Was it their belief in witches and black magic and evil spirits? Or was it a
combination of all of the above? How could Child Protective Services allow
children who were filthy, malnourished, covered in mosquito bites and living
alternately on a mattress in an alley, in a car and in a building with no
electricity stay in those conditions? Is it right to execute Rubio and Camacho
for killing their children?
Honestly,
don’t read the book, but do know, and I must not forget, there are horrific
lives occurring, probably closer to us than we realize, and helpless children
are the victims, and we are responsible for what happens to them.
Ghost Boy:
The Miraculous Escape of a Misdiagnosed Boy Trapped Inside His Own Body by
Martin Pistorius
When he was
12 years old, Martin Pistorius, a healthy, typical boy, came home from school
with a sore throat. His conditions quickly deteriorated to the point that he
could not walk or talk, and the doctors didn’t know why.

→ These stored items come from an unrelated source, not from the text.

| Face | Ionisation energy, r²SCAN+rVV10 (eV) | Electron affinity (eV) | Ionisation energy, shifted by HSE06 (eV) | Electron affinity (eV) |
| --- | --- | --- | --- | --- |
| (001) | 3.01 | 1.08 | 3.31 | 0.98 |

The band edges against the vacuum, face by face, beside the Fermi levels of metals as calculated in r²SCAN+rVV10. A mean is that of a slab's two unlike sides.

In r²SCAN+rVV10 the (001) slab has no state as much as 0.15 eV inside the crystal's gap, on its k-mesh.

By the Schottky–Mott rule a metal of work function Φ has a barrier of Φ less the affinity for electrons, and of the ionisation energy less Φ for holes. A negative barrier means that carriers spill in. Real interfaces have states of their own, which draw the barriers toward a common value. The metals' work functions come from (111) slabs, calculated in r²SCAN+rVV10 by the same method. For each, the Fermi level and the planar average were:

```
Al, 9 layers, 20×20×1 mesh

 E-fermi :   4.0038     XC(G=0):  -7.6679     alpha+bet : -9.9940

−14.64 8.146; −13.14 8.146; −11.64 8.032; −10.14 3.371; −8.64 −3.695; −7.14 −11.490; −5.64 3.044; −4.14 −6.661; −2.64 −9.401; −1.14 3.188; 0.36 −9.142; 1.86 −6.858; 3.36 3.047; 4.86 −11.383; 6.36 −4.547; 7.86 2.814; 9.36 −13.411; 10.86 7.278; 12.36 8.130; 13.86 8.147; 15.36 8.145
```

So Al has 8.146 − (4.004) = 4.14 eV.

```
Ag, 9 layers, 20×20×1 mesh

 E-fermi :   3.0705     XC(G=0):  -8.9833     alpha+bet : -6.3007

−15.12 7.538; −13.62 7.537; −12.12 7.489; −10.62 5.384; −9.12 −10.134; −7.62 −4.396; −6.12 2.654; −4.62 −13.264; −3.12 0.235; −1.62 −0.237; −0.12 −13.071; 1.38 2.918; 2.88 −5.026; 4.38 −9.917; 5.88 3.656; 7.38 −9.875; 8.88 −4.741; 10.38 3.585; 11.88 7.450; 13.38 7.536; 14.88 7.538
```

So Ag has 7.538 − (3.070) = 4.47 eV.

```
Cu, 10 layers, 22×22×1 mesh

 E-fermi :   1.7365     XC(G=0):  -9.4817     alpha+bet : -7.3724

−14.81 6.679; −13.31 6.674; −11.81 6.627; −10.31 4.255; −8.81 −5.879; −7.31 −8.695; −5.81 −1.137; −4.31 0.255; −2.81 −7.567; −1.31 −7.301; 0.19 0.661; 1.69 −1.623; 3.19 −9.003; 4.69 −5.147; 6.19 1.355; 7.69 −3.765; 9.19 −9.046; 10.69 5.743; 12.19 6.656; 13.69 6.675; 15.19 6.680
```

So Cu has 6.679 − (1.736) = 4.94 eV.

```
Pt, 9 layers, 20×20×1 mesh

 E-fermi :   4.3449     XC(G=0): -10.1580     alpha+bet : -9.2344

−14.69 10.172; −13.19 10.170; −11.69 10.127; −10.19 6.765; −8.69 −10.223; −7.19 −10.721; −5.69 3.965; −4.19 −12.144; −2.69 −10.215; −1.19 3.995; 0.31 −12.902; 1.81 −9.117; 3.31 3.831; 4.81 −13.684; 6.31 −8.427; 7.81 4.113; 9.31 −14.334; 10.81 9.616; 12.31 10.164; 13.81 10.171; 15.31 10.172
```

So Pt has 10.172 − (4.345) = 5.83 eV.

The barriers are those on (001), as the mean of its two sides, in the HSE06-shifted levels, whose ionisation energy is 3.31 eV and affinity 0.98 eV.

| Metal | Φ on (111) (eV) | Barrier for electrons (eV) | Barrier for holes (eV) |
| --- | --- | --- | --- |
| Al | 4.14 | 3.16 | −0.84 |
| Ag | 4.47 | 3.49 | −1.16 |
| Cu | 4.94 | 3.96 | −1.64 |
| Pt | 5.83 | 4.85 | −2.52 |

## Wall times

VASP, r²SCAN+rVV10: the crystal of 45 atoms on a 4×3×2 mesh took 8 minutes on a machine with 60 CPU cores. VASP, HSE06 and r²SCAN+rVV10 together: the crystal of 45 atoms on a 3×2×1 mesh took 11 minutes on a machine with 60 CPU cores. VASP, HSE06 and r²SCAN+rVV10 together: the thin slab of 45 atoms on a 1×1×1 mesh took 27 minutes on a machine with 60 CPU cores.

## Result

On (001), the lowest of the faces that give band edges in DFT, the ionisation energy is 3.31 ± 0.25 eV and the electron affinity 0.98 ± 0.25 eV in the HSE06-shifted levels, with a gap of 2.33 eV. These are the means of its two unlike sides. The error in eV is 0.029 for the inner cores' scatter, 0.229 for the field inside, 0.080 for the last step of the relaxation, 0.005 for the mesh and 0.070 for the hybrid's shift, which combine as √(0.029² + 0.229² + 0.080² + 0.005² + 0.070²) = 0.254, and leaves out the functional's own. In r²SCAN+rVV10 they are 3.01 and 1.08 eV, which shows how much the functional matters.

By the Schottky–Mott rule, which ignores the interface's own states, the barrier for electrons from Al is 3.16 eV, and that for holes from Pt is none. Water's redox levels weren't simulated, so nothing is claimed about splitting it.

## Limits

The faces are clean and in vacuum. Water, adsorbates or another termination add dipoles, which would move these levels. Spin–orbit coupling is left out, and would move an edge that lies on a heavy element.

# Inelastic neutron scattering: Lu6GeAu, polymorph F1

Lu6GeAu is treated as an alloy, with no charges.

The phonons here are calculated in the learned interatomic potential that was used for the structure search.

A neutron that creates a phonon loses that phonon's energy, so the scattering at each momentum transfer Q maps the spectrum. For one mode of angular frequency ω and eigenvector e, the strength is |Σ b·exp(−Q·U·Q/2)·(Q·e)/√m|²·(n + 1)·ħ/(2ω). Σ runs over the primitive cell's N atoms, b is the natural element's coherent scattering length in pymatgen's table, U the atom's mean square displacement, m its mass and n the mode's occupation. The dynamical matrix is taken at Q with the atoms' positions in its phases, so e already holds the phase factor through which the atoms interfere. S(Q, E) is the sum of the strengths in an energy bin, averaged over the directions of Q, and divided by N and by the bin's width. Modes under 0.1 THz are left out.

Polymorph F1 is an ensemble of orderings. This covers ordering F1-1 (Pmc2_1, 32 atoms) and ordering F1-9 (P1, 64 atoms), which stand for 87% and 12% of its weight at 300 K, each for itself and for any uncalculated orderings that are assigned to it.

## Ordering F1-1

The phonons are the learned potential's, from a supercell of 1568 atoms. In each of 40 shells of Q, 0.25 1/Å thick, 100 vectors were drawn at random. The table gives S(Q, E) in thousandths of fm² per meV and atom, averaged over ranges of Q in 1/Å. Empty rows are skipped. Below the optical modes the scattering comes from few of the vectors, and is the least sure. Warming fills the low modes, but its thermal factor also weakens every one-phonon line, so the warm spectrum can lie under the cold one at high energies.

| Energy (meV) | 20 K, Q 0 to 2 | 20 K, Q 2 to 4 | 20 K, Q 4 to 6 | 20 K, Q 6 to 8 | 20 K, Q 8 to 10 | 300 K, Q 2 to 10 |
| --- | --- | --- | --- | --- | --- | --- |
| 0.0 to 0.7 | 0.1 | 0.0 | 2.3 | 20.0 | 17.2 | 78.9 |
| 0.7 to 1.3 | 0.3 | 12.0 | 16.0 | 67.6 | 69.5 | 300.4 |
| 1.3 to 2.0 | 0.2 | 14.8 | 34.0 | 61.3 | 129.1 | 369.2 |
| 2.0 to 2.6 | 0.4 | 14.7 | 41.8 | 86.3 | 140.9 | 384.4 |
| 2.6 to 3.3 | 0.5 | 22.7 | 54.2 | 113.8 | 149.4 | 408.4 |
| 3.3 to 3.9 | 1.0 | 33.1 | 86.3 | 164.8 | 232.6 | 551.7 |
| 3.9 to 4.6 | 2.1 | 45.6 | 130.9 | 275.4 | 382.6 | 788.3 |
| 4.6 to 5.2 | 2.3 | 49.7 | 143.3 | 271.8 | 416.5 | 756.4 |
| 5.2 to 5.9 | 2.7 | 42.0 | 124.4 | 227.3 | 361.3 | 589.2 |
| 5.9 to 6.5 | 3.3 | 60.6 | 158.6 | 297.9 | 441.9 | 694.3 |
| 6.5 to 7.2 | 4.1 | 64.1 | 169.1 | 307.8 | 501.6 | 695.3 |
| 7.2 to 7.8 | 4.3 | 52.3 | 140.6 | 267.5 | 411.7 | 541.5 |
| 7.8 to 8.5 | 5.0 | 56.4 | 151.3 | 280.4 | 448.0 | 542.6 |
| 8.5 to 9.1 | 5.3 | 59.2 | 155.7 | 293.6 | 460.3 | 528.2 |
| 9.1 to 9.8 | 5.8 | 56.3 | 150.4 | 286.7 | 434.0 | 480.1 |
| 9.8 to 10.4 | 6.3 | 55.0 | 144.3 | 278.2 | 434.4 | 449.6 |
| 10.4 to 11.1 | 6.1 | 48.0 | 132.5 | 246.0 | 385.2 | 379.9 |
| 11.1 to 11.7 | 6.5 | 47.1 | 126.9 | 235.3 | 372.2 | 348.9 |
| 11.7 to 12.4 | 5.7 | 38.5 | 102.4 | 192.3 | 310.1 | 275.7 |
| 12.4 to 13.0 | 6.4 | 36.6 | 97.4 | 180.8 | 283.1 | 246.5 |
| 13.0 to 13.7 | 5.9 | 33.6 | 90.3 | 164.4 | 268.6 | 219.5 |
| 13.7 to 14.3 | 7.4 | 36.8 | 96.8 | 179.0 | 280.2 | 225.8 |
| 14.3 to 15.0 | 5.2 | 25.5 | 66.9 | 122.1 | 198.1 | 152.1 |
| 15.0 to 15.6 | 5.2 | 23.6 | 59.9 | 115.1 | 185.1 | 136.5 |
| 15.6 to 16.3 | 4.3 | 18.7 | 49.2 | 93.4 | 147.5 | 106.3 |
| 16.3 to 16.9 | 0.9 | 2.9 | 7.6 | 15.3 | 26.7 | 17.8 |
| 18.2 to 18.9 | 1.2 | 5.8 | 13.6 | 26.9 | 38.4 | 26.5 |
| 18.9 to 19.5 | 6.5 | 31.7 | 91.1 | 161.6 | 255.3 | 169.3 |
| 19.5 to 20.2 | 6.1 | 32.5 | 80.7 | 147.7 | 232.4 | 152.3 |
| 20.2 to 20.8 | 5.5 | 26.7 | 71.3 | 127.8 | 200.4 | 129.1 |
| 22.8 to 23.4 | 2.5 | 15.7 | 38.5 | 76.4 | 115.6 | 73.1 |
| 23.4 to 24.1 | 1.4 | 6.9 | 17.5 | 34.4 | 58.5 | 34.3 |
| 24.1 to 24.7 | 2.7 | 14.2 | 38.7 | 74.6 | 112.1 | 68.3 |
| 24.7 to 25.4 | 1.1 | 7.2 | 14.4 | 30.4 | 53.3 | 29.4 |

The coherent one-phonon scattering by a powder of ordering F1-1 at 20 K (left, on a logarithmic scale), and its mean over Q from 2 to 10 1/Å at two temperatures (right). The speckle comes from sampling 100 vectors in each shell of Q.

These are the peaks of the mean spectrum at 20 K. A peak is a bin, 0.33 meV wide, that stands over three combined standard errors above the dip between it and any higher one. The search starts after the first bin that lies wholly above 0.1 THz, and at most the ten highest are listed.

| Energy (meV) | THz | S (fm² per meV and atom) | Standard error of S over ten batches of directions |
| --- | --- | --- | --- |
| 4.7 | 1.14 | 0.2282 | ±0.0070 |
| 7.0 | 1.69 | 0.2653 | ±0.0066 |
| 8.3 | 2.01 | 0.2535 | ±0.0052 |
| 9.9 | 2.40 | 0.2503 | ±0.0028 |
| 10.9 | 2.64 | 0.2105 | ±0.0028 |
| 13.5 | 3.27 | 0.1583 | ±0.0030 |
| 14.2 | 3.43 | 0.1547 | ±0.0013 |
| 19.0 | 4.61 | 0.1826 | ±0.0042 |
| 20.4 | 4.92 | 0.1788 | ±0.0038 |
| 23.3 | 5.63 | 0.1231 | ±0.0022 |

## Ordering F1-9

The phonons are the learned potential's, from a supercell of 1664 atoms. In each of 40 shells of Q, 0.25 1/Å thick, 100 vectors were drawn at random. The table gives S(Q, E) in thousandths of fm² per meV and atom, averaged over ranges of Q in 1/Å. Empty rows are skipped. Below the optical modes the scattering comes from few of the vectors, and is the least sure. Warming fills the low modes, but its thermal factor also weakens every one-phonon line, so the warm spectrum can lie under the cold one at high energies.

| Energy (meV) | 20 K, Q 0 to 2 | 20 K, Q 2 to 4 | 20 K, Q 4 to 6 | 20 K, Q 6 to 8 | 20 K, Q 8 to 10 | 300 K, Q 2 to 10 |
| --- | --- | --- | --- | --- | --- | --- |
| 0.0 to 0.6 | 0.0 | 0.1 | 0.3 | 24.1 | 6.5 | 64.0 |
| 0.6 to 1.3 | 0.3 | 7.2 | 29.8 | 43.2 | 58.4 | 261.7 |
| 1.3 to 1.9 | 0.4 | 13.7 | 51.1 | 57.3 | 126.0 | 396.3 |
| 1.9 to 2.5 | 0.3 | 17.4 | 37.0 | 109.9 | 172.3 | 456.7 |
| 2.5 to 3.2 | 0.6 | 24.1 | 57.6 | 121.1 | 170.4 | 454.7 |
| 3.2 to 3.8 | 1.6 | 33.8 | 97.5 | 193.0 | 285.7 | 645.9 |
| 3.8 to 4.4 | 2.1 | 47.8 | 131.3 | 255.2 | 404.5 | 792.4 |
| 4.4 to 5.0 | 2.3 | 51.5 | 127.5 | 259.6 | 404.8 | 724.1 |
| 5.0 to 5.7 | 2.9 | 57.1 | 145.9 | 290.8 | 452.4 | 744.6 |
| 5.7 to 6.3 | 3.2 | 55.5 | 151.3 | 285.4 | 441.0 | 678.4 |
| 6.3 to 6.9 | 3.9 | 60.5 | 164.3 | 296.7 | 486.8 | 678.7 |
| 6.9 to 7.6 | 4.1 | 56.0 | 149.7 | 280.8 | 455.5 | 590.1 |
| 7.6 to 8.2 | 4.5 | 51.3 | 143.1 | 262.1 | 414.9 | 511.6 |
| 8.2 to 8.8 | 5.3 | 55.2 | 142.9 | 277.2 | 436.6 | 503.6 |
| 8.8 to 9.5 | 5.8 | 55.0 | 147.3 | 288.2 | 447.7 | 491.3 |
| 9.5 to 10.1 | 6.0 | 55.8 | 150.0 | 284.0 | 442.2 | 466.2 |
| 10.1 to 10.7 | 5.7 | 49.1 | 133.8 | 254.2 | 383.1 | 392.1 |
| 10.7 to 11.3 | 6.0 | 46.7 | 124.9 | 231.5 | 368.8 | 351.4 |
| 11.3 to 12.0 | 6.4 | 44.7 | 122.7 | 221.5 | 352.4 | 324.1 |
| 12.0 to 12.6 | 6.2 | 38.1 | 99.7 | 190.0 | 292.6 | 260.7 |
| 12.6 to 13.2 | 6.0 | 33.5 | 90.8 | 168.8 | 261.0 | 223.5 |
| 13.2 to 13.9 | 6.3 | 33.5 | 92.5 | 170.5 | 269.8 | 218.8 |
| 13.9 to 14.5 | 6.0 | 29.2 | 76.7 | 142.7 | 225.8 | 178.5 |
| 14.5 to 15.1 | 5.6 | 27.5 | 71.9 | 133.1 | 208.8 | 161.1 |
| 15.1 to 15.8 | 4.9 | 24.5 | 61.7 | 118.2 | 181.9 | 136.9 |
| 15.8 to 16.4 | 2.2 | 9.7 | 25.0 | 47.8 | 70.9 | 53.4 |
| 16.4 to 17.0 | 2.8 | 11.6 | 29.4 | 57.7 | 90.7 | 62.8 |
| 17.6 to 18.3 | 1.2 | 6.9 | 17.4 | 31.8 | 50.5 | 32.7 |
| 18.3 to 18.9 | 1.2 | 6.5 | 17.3 | 33.7 | 50.5 | 33.9 |
| 18.9 to 19.5 | 6.0 | 32.3 | 82.7 | 149.4 | 241.9 | 153.7 |
| 19.5 to 20.2 | 3.7 | 20.4 | 50.0 | 90.6 | 141.5 | 91.6 |
| 20.2 to 20.8 | 4.9 | 26.1 | 65.4 | 115.8 | 182.9 | 116.8 |
| 20.8 to 21.4 | 2.5 | 12.7 | 31.2 | 55.0 | 90.2 | 56.3 |
| 22.7 to 23.3 | 2.1 | 10.7 | 28.8 | 53.7 | 81.7 | 50.6 |
| 23.3 to 23.9 | 4.2 | 21.0 | 59.7 | 112.7 | 170.5 | 104.2 |
| 23.9 to 24.6 | 2.1 | 10.2 | 27.9 | 52.5 | 82.1 | 48.5 |

These are the peaks of the mean spectrum at 20 K. A peak is a bin, 0.32 meV wide, that stands over three combined standard errors above the dip between it and any higher one. The search starts after the first bin that lies wholly above 0.1 THz, and at most the ten highest are listed.

| Energy (meV) | THz | S (fm² per meV and atom) | Standard error of S over ten batches of directions |
| --- | --- | --- | --- |
| 6.8 | 1.64 | 0.2557 | ±0.0027 |
| 9.0 | 2.17 | 0.2432 | ±0.0043 |
| 13.7 | 3.31 | 0.1489 | ±0.0021 |
| 15.0 | 3.62 | 0.1204 | ±0.0017 |
| 16.9 | 4.08 | 0.0480 | ±0.0009 |
| 18.4 | 4.46 | 0.0540 | ±0.0011 |
| 19.4 | 4.68 | 0.1383 | ±0.0020 |
| 20.0 | 4.84 | 0.0972 | ±0.0018 |
| 20.6 | 4.99 | 0.1143 | ±0.0017 |
| 23.8 | 5.75 | 0.0913 | ±0.0038 |

## Limits

The bars cover the sampling alone. Incoherent scattering, absorption, scattering by several phonons and the modes' widths are left out, as is which Q and E an instrument can reach.

VASP, r²SCAN, with the density held, after a shift of -0.4 eV on atom 31: 34 atoms, 3×3×2 k-mesh, 53 s with any restarts, on 16 CPU cores (AMD EPYC)
VASP, r²SCAN, self-consistent, after a shift of 0.4 eV on atom 31: 34 atoms, 3×3×2 k-mesh, 91 s with any restarts, on 16 CPU cores (AMD EPYC)
VASP, r²SCAN, self-consistent, after a shift of -0.4 eV on atom 31: 34 atoms, 3×3×2 k-mesh, 140 s with any restarts, on 16 CPU cores (AMD EPYC)
VASP, r²SCAN, with the density held, after a shift of 0.2 eV on atom 31: 34 atoms, 3×3×2 k-mesh, 36 s with any restarts, on 16 CPU cores (AMD EPYC)
VASP, r²SCAN, with the density held, after a shift of -0.2 eV on atom 31: 34 atoms, 3×3×2 k-mesh, 59 s with any restarts, on 16 CPU cores (AMD EPYC)
VASP, r²SCAN, self-consistent, after a shift of 0.2 eV on atom 31: 34 atoms, 3×3×2 k-mesh, 154 s with any restarts, on 16 CPU cores (AMD EPYC)
VASP, r²SCAN, self-consistent, after a shift of -0.2 eV on atom 31: 34 atoms, 3×3×2 k-mesh, 138 s with any restarts, on 16 CPU cores (AMD EPYC)
VASP, r²SCAN, with the density held, after opposite shifts of 0.4 eV on atom 31: 34 atoms, 3×3×2 k-mesh, 63 s with any restarts, on 16 CPU cores (AMD EPYC)
VASP, r²SCAN, with the density held, after opposite shifts of -0.4 eV on atom 31: 34 atoms, 3×3×2 k-mesh, 39 s with any restarts, on 16 CPU cores (AMD EPYC)
VASP, r²SCAN, self-consistent, after opposite shifts of 0.4 eV on atom 31: 34 atoms, 3×3×2 k-mesh, 165 s with any restarts, on 16 CPU cores (AMD EPYC)
VASP, r²SCAN, self-consistent, after opposite shifts of -0.4 eV on atom 31: 34 atoms, 3×3×2 k-mesh, 189 s with any restarts, on 16 CPU cores (AMD EPYC)
  shell 2 (Mn): Tr N=5.2269  μ_S=(-4.6721, +0.7310, -0.3733)  μ_L=(-0.0022, +0.0003, -0.0004)  μ=(-4.6743, +0.7313, -0.3737)
  shell 3 (Mn): Tr N=5.2270  μ_S=(+4.6711, -0.7309, +0.3733)  μ_L=(+0.0022, -0.0003, +0.0001)  μ=(+4.6733, -0.7312, +0.3733)
  shell 4 (Ni): Tr N=8.2619  μ_S=(+1.6948, -0.2652, +0.1354)  μ_L=(+0.0884, -0.0138, +0.0063)  μ=(+1.7832, -0.2790, +0.1417)
  (the other shells' lines are left out)



Our DFT code, high-frequency dielectric tensor by linear response in HSE06, polymorph S2313, and the hybrid's share of exact exchange
  3.732   -0.016   -0.005
 -0.016    3.508   -0.007
 -0.005   -0.007    2.882
3 / trace = 3 / 10.122 = 0.296
Our DFT code warned that the k-mesh looks too coarse for this response.

On the structure relaxed in r2SCAN+EpsX+D4, polymorph S2313 (54 atoms, P1, 21.324 Å³ an atom). The gaps are between the points of a coarse k-mesh, and so are upper limits
method and order                E (eV)         gap (eV)  net moment (μB)  moments (μB)
r2SCAN+EpsX+D4, lowest order    -124518.70639  4.175     0.0              Mn +4.49,-4.52,-4.51,+4.51 Ni +1.77,+1.77,-1.76,-1.76 Cu +0.75,+0.75,-0.75,-0.75
r2SCAN+EpsX+D4, parallel spins  -124518.71158  4.135     32.0             Cl |m| 0.00 to 0.11 Mn +4.49,+4.52,+4.51,+4.51 Ni +1.77,+1.77,+1.76,+1.76 Cu +0.75,+0.75,+0.75,+0.75
HSE06+D4, lowest order          -124312.37692  2.119     0.0              Cl |m| 0.00 to 0.12 Mn +4.44,-4.47,-4.46,+4.46 Ni +1.70,+1.70,-1.68,-1.70 Cu +0.68,+0.67,-0.67,-0.67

And so they sent him
home, telling his parents essentially that he would just die at some point.
Then about two years into his illness he started mentally “waking up,” but
because he was still unable to speak to his parents or caregivers or to
physically move, no one knew; therefore, the “Ghost Boy” moniker.
To go past
this point in the story would be a spoiler, so I’ll stop here and say it is a
pretty interesting story, reasonably well told.